Recruiting 101

Tips for high school athletes to showcase their recruiting profiles to colleges.


Domi Drust, Social-Media Editor

As high school approaches, a buzz circulates the sports community on the start of the recruiting process. Suddenly young athletes are expected to check off many tasks in order to get the college recruited process jumpstarted. After talking to athletes from different sports about their recruiting experience, they are all very similar (despite the sport). As a recruited student-athlete, I will share some of my top tips I learned from 4 years of the recruiting process.


1. Organize, organize, and ORGANIZE!

There are hundreds of colleges that offer sports. Some are in the city, countryside, or suburbs. These colleges range with the programs, price, and academics each offers. Though this list may change throughout the recruiting process, it is important to start organizing schools that interest your wants / needs academically and athletically. List each college with their state, tuition, and area. Then, list their coaches and their emails from your sport’s team you wish to pursue. Making these lists kept me in line and allowed me to have a visual of my prospective colleges. This also makes it easy when you have to start contacting each school.

2.  Use your resources

Most college athletics teams have a tab on their website for prospective students. In this tab, there may be a questionnaire listed. Make sure to fill out these questionnaires for all your schools. Coaches do look at these and it gives them a general idea of who you are. You give them the basics of GPA, interested area of study, links to highlight reels, club coaches’ contact information, and most importantly YOUR information! This questionnaire alone allowed me to start talking to more colleges freshman year and helps you get on a coach’s radar.

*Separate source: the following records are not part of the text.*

compound; symmetry; system; method; result
WMoN2; P3m1; +5.4% shear strain between [11-20] and [1-100]; revTPSS; DOS near E_F (about ±0.2 eV) 0.353 states/eV per atom
Mg2CdZn3O6; Cm; biaxially strained by -0.5% in the (001) plane; PBEsol; CBM effective mass 0.19 m₀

[PET-OMAD-S (machine-learned potential)] Zn4SSe2Te in I-4, no. 82, +2.25% [100] uniaxial strain: volume = 23.0 Å³ per atom
[revTPSS] ZrWMo2N4 in P-3m1, no. 164 (remark: doubtful: it includes the strain energy of another functional's geometry): energy of formation = -0.62 eV per atom
[rigid-ion Morse (force field)] BaTiO3 in Pm, no. 6 (remark: doubtful): volume = 12.8 Å³ per atom [measured: BaTiO3 (R3m): volume = 12.85 Å³/atom (diffraction)]
[PBE+U] EuPt4Ga4 in P63/mmc, no. 194: largest spin moment on one atom = 6.700 μB
[GGA-PBE] Co3O4 in Fd-3m, no. 227, [001]–[110] shear strain: +1.8%: net moment = 0.00 μB per atom
[PET-OMAD-S (machine-learned potential)] Mg4SSe2Te in Cm, no. 8: bulk modulus = 44 GPa
[LDA] Li2ScTa in Pmm2, no. 25, +1.5% [100] uniaxial strain: longest distance from Ta to its first shell of neighbours = 3.083 Å, mean transverse strain = -0.459 %
[GGA-PBE] ZnBi2SnO6 in R3, no. 146: hole mass (harmonic mean over directions) = 2.181 m_e
[GGA-PBE] bcc Nb: lattice constant a = 3.303 Å, density = 8.566 g/cm³, mean distance to the nearest neighbour = 2.860 Å, shortest distance from Nb to another atom = 2.860 Å [measured: a = 3.301 Å (bcc, 293 K, hydrogen free), density = 8.6 g/cm³ (fibre)]
[WC] NaLaTi2O6 in P4/mmm (remark: doubtful: it includes the strain energy of another functional's geometry): energy of formation = -3.13 eV per atom
[SCAN] InGaAl2As2Sb2 in C2 (remark: doubtful: it includes the strain energy of another functional's geometry): energy relative to the Fmm2 order = -0.499 meV/atom
[r²SCAN] Ba2TaIrO6 in P4/mmm, no. 123, biaxially strained by +3% in the (001) plane: volume = 14.2 Å³ per atom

Compound	Symmetry	System	experiment	Method	Remark	Result
Sc3Al2N5	Immm	-	-	LDA	-	hole effective mass mh* harmonically averaged over directions 0.418 mₑ
Cu4RbP3	R-3m, No. 166	-	-	PBEsol	-	electronic density of states near the Fermi level (within about 0.2 eV) 0.452 states/eV per atom; G_VRH 29.20 GPa; VRH-averaged elastic modulus E 76.90 GPa; c11 115.5 GPa; c12 61.85 GPa; c13 37.99 GPa
Ga2MgSe3Te	P1, No. 1	[010] axis strained uniaxially by +0.75%	-	PBEsol	without LO-TO splitting	highest Γ-point phonon frequency 275 cm⁻¹
Cd6SnO8	Fm-3m	-	-	PET-OMAD-S (machine-learned potential)	-	G_VRH 47.12 GPa; VRH-averaged elastic modulus E 125.4 GPa; c11 182.7 GPa; c12 93.53 GPa; c44 48.87 GPa; ν (Hill average) 0.331
Pb5SnTe6	C2/m	-	-	GFN1-xTB (tight binding)	without LO-TO splitting	highest Γ-point phonon frequency 171 cm⁻¹
Mg2Ag4Si2Se5S3	P1	-	-	r2SCAN	-	volume 24 Å³/atom
bismuth orthoniobate	I41/a, No. 88	-	BiNbO4 (phase not stated): band gap 3.5 eV	PBE0	-	calculated energy band gap 4.7 eV
HfTiNb8	Cmmm	+3% biaxial strain in the (010) plane	-	r2SCAN	without LO-TO splitting	highest Γ-point phonon frequency 228 cm⁻¹
ordered In0.5Al0.5P0.5As0.5	Pmm2, No. 25	(001) plane strained biaxially by +2%	-	rVV10	-	strain-induced change in total energy 5.475 meV/atom; average in-plane stress (tensile positive) 1.732 GPa
In3GaAs4	P3m1	-	Ga0.25In0.75As (alloy, F-43m): thermal conductivity 0.08 W/(cm K), or 8 W/(m K) (polycrystal, 300 K)	PET-OMat-S (machine-learned potential)	-	orientation-averaged phonon thermal conductivity at 300 K 12.49 W m⁻¹ K⁻¹; phonon thermal conductivity perpendicular to the c-axis at 300 K 12.98 W m⁻¹ K⁻¹; κph ∥ c at 300 K 11.51 W m⁻¹ K⁻¹; average lattice thermal conductivity of the isotopically pure crystal at 300 K 12.53 W m⁻¹ K⁻¹
Sn4PbSeTe4	I4mm, No. 107	-	-	optB88-vdW	-	enthalpy of formation -0.4 eV per atom
CoMgB	P4/nmm, No. 129	-	-	RPA@r²SCAN	-	enthalpy of formation -0.1 eV per atom
NaAsTe2	R3m, No. 160	-	-	PBEsol	-	c13 20.49 GPa; c33 56.93 GPa; c44 11.39 GPa; ν (Hill average) 0.298; longitudinal wave speed cL in a polycrystal 3.333 km/s; speed of sound (shear waves, polycrystal) 1.787 km/s
Hf2Sc2O7	Fd-3m, No. 227	-	-	SevenNet-l3i5 (machine-learned potential)	-	lowest zone-centre optic mode frequency (negative when imaginary) -156.2 cm⁻¹
RbAlSe2	R-3m	-	-	SCAN	-	hole effective mass mh* harmonically averaged over directions 0.565 mₑ
AuRbSe2	P4/mbm, No. 127	-	-	PBEsol	-	incompressibility 23 GPa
Simulation summary

We ran the study of a defect (r2SCAN+rVV10, along one configuration coordinate) on substitutional phosphorus on the sulfur site in cubic arsenic sesquisulfide (As$_{4}$S$_{6}$) [Fd$\bar{3}$m] and found that its room-temperature width of the acceptor's emission band is 0.41 eV and its defect's Huang-Rhys factor is 29.5.

We ran the study of a defect (r2SCAN+rVV10, along one configuration coordinate) on substitutional nitrogen on the oxygen site in tetragonal SiOS$_{3}$ [I$\bar{4}$] and found that its room-temperature width of the acceptor's emission band is 0.37 eV and its defect's Huang-Rhys factor is 4.8.

When substitutional nickel on the copper site in orthorhombic copper magnesium aluminum sulfide CuMg$_{2}$AlS$_{4}$ [Pmn2$_{1}$] is calculated with the study of a defect (r2SCAN, along one configuration coordinate), the room-temperature width of the acceptor's emission band is 0.32 eV and the defect's Huang-Rhys factor is 6.7.

We ran the study of a defect (r2SCAN, along one configuration coordinate) on substitutional zinc on the indium site in tetragonal beryllium indium sulfide BeIn$_{2}$S$_{4}$ [I$\bar{4}$] and found that its room-temperature width of the acceptor's emission band is 0.48 eV and its defect's Huang-Rhys factor is 23.7.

DFT results

PBEsol run on rutile GeO2 (P42/mnm), (001) surface, 4.3 Å film finished: IP = 6.9 eV
HSE06@PBE run on M'-yttrium tantalate(010) surface (P2/c), 16.6 Å thick finished: IP = 8.8 eV
HSE06 run on ordered GeTe0.75Se0.25, nanosheet finished: IP = 4.5 eV
HSE06@PBE run on AsSbI6 (R3), sheet, 2 layers finished: IP = 6.3 eV
LDA run on AlCl3 (aluminum trichloride) (C2/m), nanosheet, 3-layer slab finished: IP = 7.5 eV
LDA run on ordered WSe1.5Te0.5 (Pmc21), nanosheet, layer count 1 (remark: doubtful) finished: IP = 5.4 eV
r²SCAN+D3(BJ) run on 3R-molybdenum(IV) sulfide (R3m), nanosheet, layer count 1 finished: IP = 6.1 eV; vs observed: MoS2 (2H monolayer, P63/mmc): ionisation energy 6.02 eV (monolayer, UPS)
PBE run on hexagonal diamond silicon(11-20) surface, slab thickness 11.5 Å, H-passivated finished: IP = 4.7 eV
HSE06+D3(BJ) run on rock-salt LiCl (Fm-3m), (110) surface, 3.6 Å film finished: IP = 8.0 eV
HSE06 run on anatase titania(100) surface (I41/amd), 5.7 Å thick finished: IP = 8.0 eV; vs observed: TiO2 (anatase, I41/amd): ionisation energy 7.3 eV (valence band maximum relative to vacuum)
PBE+D3 run on SSb4Se2Te3 (Cm), nanosheet, layer count 1 (remark: doubtful) finished: IP = 5.0 eV
PBEsol+D3 run on ordered Mg0.2Cd0.8Se(11-20) surface (R3m), 6.5 Å thick finished: IP = 5.7 eV
PBE+D3 run on β-gallia(100) surface (C2/m), 17.9 Å thick finished: IP = 7.0 eV
PBEsol run on ordered Ga0.5Al0.5N, (11-20)-oriented film, thickness ≈ 8 Å finished: IP = 5.8 eV
revTPSS run on P-gold monobromide, nanosheet, 3-layer slab finished: IP = 5.3 eV
r2SCAN run on ordered Ge0.25Si0.75(100) surface (Pmn21), slab thickness 7.8 Å, H-passivated finished: IP = 5.0 eV
r²SCAN+D4 run on Sb2SeTe2 (R-3m), nanosheet, 2-layer slab finished: IP = 5.2 eV
PBEsol+D3(BJ) run on ordered In0.5Ga0.5Se (P3m1), nanosheet, 2-layer slab finished: IP = 5.5 eV
HSE06@PBE run on ordered CdSe0.5Te0.5(11-20) surface (R3m), 11.1 Å thick finished: IP = 5.8 eV
PBE run on Sn2ZrPtTe2S2Se4, sheet (remark: doubtful) finished: IP = 5.1 eV
PBEsol run on Bi2O2Te (bismuth oxytelluride) (I4/mmm), (101) face, 3.8 Å thick finished: IP = 4.6 eV
LDA run on alpha-CsHF2 (I4/mcm), (100) surface, 9.2 Å film finished: IP = 7.5 eV
PBEsol run on ordered Mg0.5Cd0.5Se(11-20) surface (R3m), 6.4 Å thick finished: IP = 5.8 eV
LDA run on ordered Al0.5Ga0.5Te, nanosheet finished: IP = 5.2 eV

{"formula": "barium neodymium magnesium oxide (BaNd2MgO5)", "sg": "Immm", "xc": "r2SCAN meta-GGA", "D_calc [g/cm3]": 6.55, "decomposition energy ΔEd (compound minus competing phases) [meV atom⁻¹]": 1}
* Mo2 S6 W1 (P3m1), [11-20] axis strained uniaxially by +2%: PBE0@PBE calculated band gap 1.94 eV
* Ge2TeSe (R3m), -3% biaxial strain in the (0001) plane, other dimensions held: PBE0 calculated band gap 0.51 eV
* Mg1 O4 Zn3 (Cm), [001] axis strained uniaxially by -0.5%: HSE06@PBE calculated band gap 3.12 eV; vs experiment: Mg1 O4 Zn3 (alloy, P63mc): band gap = 3.83 eV (film, optical absorption)
* GaAl6 (C2/m): PBEsol calculated band gap 0.00 eV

Calculated properties

crystal  method  remark  result
AlP0.25As0.75/Al0.875In0.125As heterostructure, (001) orientation, at the in-plane lattice constant of In0.4375Al0.5625P  HSE06 with spin–orbit coupling  -  Ec(In0.125Al0.875As) - Ec(AlAs0.75P0.25) 0.148 eV; Ev(AlAs0.75P0.25) - Ev(In0.125Al0.875As) -0.229 eV; computed Eg(AlAs0.75P0.25) 1.946 eV; computed Eg(In0.125Al0.875As) 1.864 eV
Cd0.5625Hg0.4375S/InP heterostructure, (110) orientation, at the in-plane lattice constant of MgS0.1875Se0.8125  HSE06 with spin–orbit coupling  this method failed a lab check: barrier for electrons  Ec(InP) - Ec(Hg0.4375Cd0.5625S) 0.577 eV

Computed values

Task: estimate the r2SCAN+rVV10 result for RbInO (C2/m).
Answer: density 4.91 g/cm³, energy above the convex hull of competing phases 19 meV per atom and energy of cohesion 3.38 eV atom⁻¹

Task: estimate the DFT-HSE06 result for AlCa2O3Cl (P4/nmm).
Answer: calculated minimum direct band gap 6.59 eV

Task: estimate the r2SCAN+rVV10 result for Ca3PtAs2 (calcium platinum arsenide) (Pnma).
Answer: calculated VBM–CBM gap 0.09 eV

Task: estimate the DFT-r2SCAN result for NdCo12B6 (R-3m) (remark: 4f moments left out).
Answer: magnetic moment per atom 0.51 μ_B/atom
When NdCo12B6 (R-3m) is measured, the saturation moment per atom is 0.463 μB (SrNi12B6 type, 4.2 K).

Q: What does r2SCAN0 give for ScMoO4 (scandium molybdenum oxide) (Pbcn)?
A: The volume per atom is 11.3 Å³ per atom.

Task: estimate the DFT-r2SCAN result for Ag16Mg8Ga7SbF56 (C2/m).
Answer: magnetic moment per atom 0.00 μ_B/atom

Task: estimate the DFT-HSE06 result for AlZnON (P3m1).
Answer: calculated VBM–CBM gap 3.83 eV

Task: estimate the GW (G0W0@r2SCAN) result for NaB3 (sodium boride) (P4/mbm) (start: r²SCAN).
Answer: calculated VBM–CBM gap 2.06 eV

Task: estimate the DFT-r2SCAN result for Cu2YSr2TlO7 (P4/mmm).
Answer: magnetic moment per atom 0.00 μ_B/atom

Q: What does DFT-r2SCAN give for Lu15InV16O64 (lutetium indium vanadium oxide) (I-4m2)?
A: The magnetic moment per atom is 0.00 μ_B/atom.

Task: estimate the DFT-r2SCAN result for In2SnTe (indium tin telluride) (I-42d).
Answer: formation energy -0.24 eV atom⁻¹

Task: estimate the r2SCAN+rVV10 result for Gd3Pt5 intermetallic (P-62m).
Answer: bulk elastic modulus 140 GPa

Q: What does DFT-r2SCAN give for Tm3Mg2Al intermetallic (P-3m1) (remark: 4f moments left out)?
A: The magnetic moment per atom is 0.00 μ_B/atom.

Task: estimate the DFT-r2SCAN result for Ti3Ru intermetallic (Immm).
Answer: modulus of rigidity (G) 81 GPa and elastic modulus 207 GPa

Q: What does DFT (LDA) give for a (210) slab of AcTe (actinium telluride) (Fm-3m)?
A: The vacuum work function is 2.82 eV.

Q: What does the study of a defect (r2SCAN, along one configuration coordinate) give for Mn on Y's site in YAl7N8 (Cm)?
A: The full width at half-maximum (FWHM) of the defect-related PL band at 300 K is 0.57 eV and the Huang–Rhys parameter S of the defect center is 9.3.

Task: estimate the r2SCAN+rVV10 result for Co2Te3O8 (C2/c).
Answer: formation energy -1.18 eV atom⁻¹
When Co2Te3O8 (C2/c) is measured, the formation enthalpy is -1514 kJ/mol (powder, 298.15 K, acid-solution calorimetry in 5 N HCl).

Q: What does DFT-r2SCAN give for ordered LaIr3Ga1.875Al0.125 (Cmm2)?
A: The formation energy is -0.76 eV atom⁻¹.

Q: What does DFT-r2SCAN give for Sc6IrO12 (scandium iridium oxide) (R-3)?
A: The modulus of rigidity (G) is 77 GPa and the elastic modulus is 201 GPa.

Q: What does r2SCAN+rVV10 give for KInTe2 (potassium indium telluride) (I4/mcm)?
A: The bulk elastic modulus is 22 GPa.

Task: estimate the DFT-r2SCAN result for a (10-12) slab of CaAs2O6 (P-31m).
Answer: surface energy σ 0.95 J/m^2

Task: estimate the r2SCAN+rVV10 result for a (105) slab of Zn3Sr2As2O2 (I4/mmm).
Answer: electron affinity at the semilocal level 2.91 eV and ionization potential (semilocal DFT) 3.95 eV

Task: estimate the DFT-r2SCAN result for Ta4AlC3 (tantalum aluminum carbide) (P63/mmc).
Answer: elongation of the equilibrium crystal shape 1.16, flatness of the equilibrium crystal habit 1, area fraction of the dominant facet family in the Wulff shape 48 %, weighted surface energy of the Wulff shape 2.37 J/m^2, formation energy E_f of 5 nm NPs -0.413 eV atom⁻¹ and sphericity Ψ of the equilibrium particle shape 0.92

Task: estimate the RPA, on RPBE's structures result for a (001) slab of Pt5HgP (platinum mercury phosphide) (P4/mmm).
Answer: hydrogen adsorption energy in the random phase approximation -0.44 eV, ΔE_ads of CO at the RPA level -1.17 eV and ΔE_H* − ΔE_CO* at the RPA level 0.74 eV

First-principles data

B6Ge in R-3m, #166
functional: r2SCAN
average DOS within approximately ±0.4 eV of the Fermi level: 0.108 states/eV per atom

Hf2PdSb3 in P-4m2
functional: PBEsol
average DOS within approximately ±0.4 eV of the Fermi level: 0.527 states/eV per atom
highest Γ-point phonon frequency of the simulation cell: 193.4 1/cm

Calculated properties

monoclinic Cs3Co2O5 (Pm, No. 6) by r2SCAN+U -> ρ 4.80 g cm⁻³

3.  Email is an athlete’s new BFF

Filling out a questionnaire is one way to get on a coach’s radar, but the main form of communication you will talk to your coach by is email. With your excel sheet of your prospective colleges, you can get to emailing all the colleges on that list. It is helpful to make a general template to use to email these schools. List your name, club / team, upcoming tournaments / games, GPA, any accomplishments, and express your interest in the school. It is imperative to keep consistent communication with the coach. And do not be afraid, they want to hear from you!

4. Becoming a filmmaker and editor

If a college coach cannot come to a game or tournament you are competing in, they have to see you play somehow. It is imperative to start recording your games, tournaments, or even c reps in a private. Once you get this film, it is your responsibility to pick out which clips to use in the highlight reel. Really try to show some versatility in skill. Show how dynamic you are as an athlete. Also make sure to be consistent with your film, try to produce as many reels so you can to send it to your coaches.


Overall, this process is scary for all athletes. The pressure behind this process can be intimidating. Ultimately, it is supposed to be a fun and an exciting chapter for your athletic career. I cannot stress enough that if you have a dream school, do not be afraid to chase your dream! Make those dreams into a reality, so you can be a student-athlete at your dream school. Best of luck!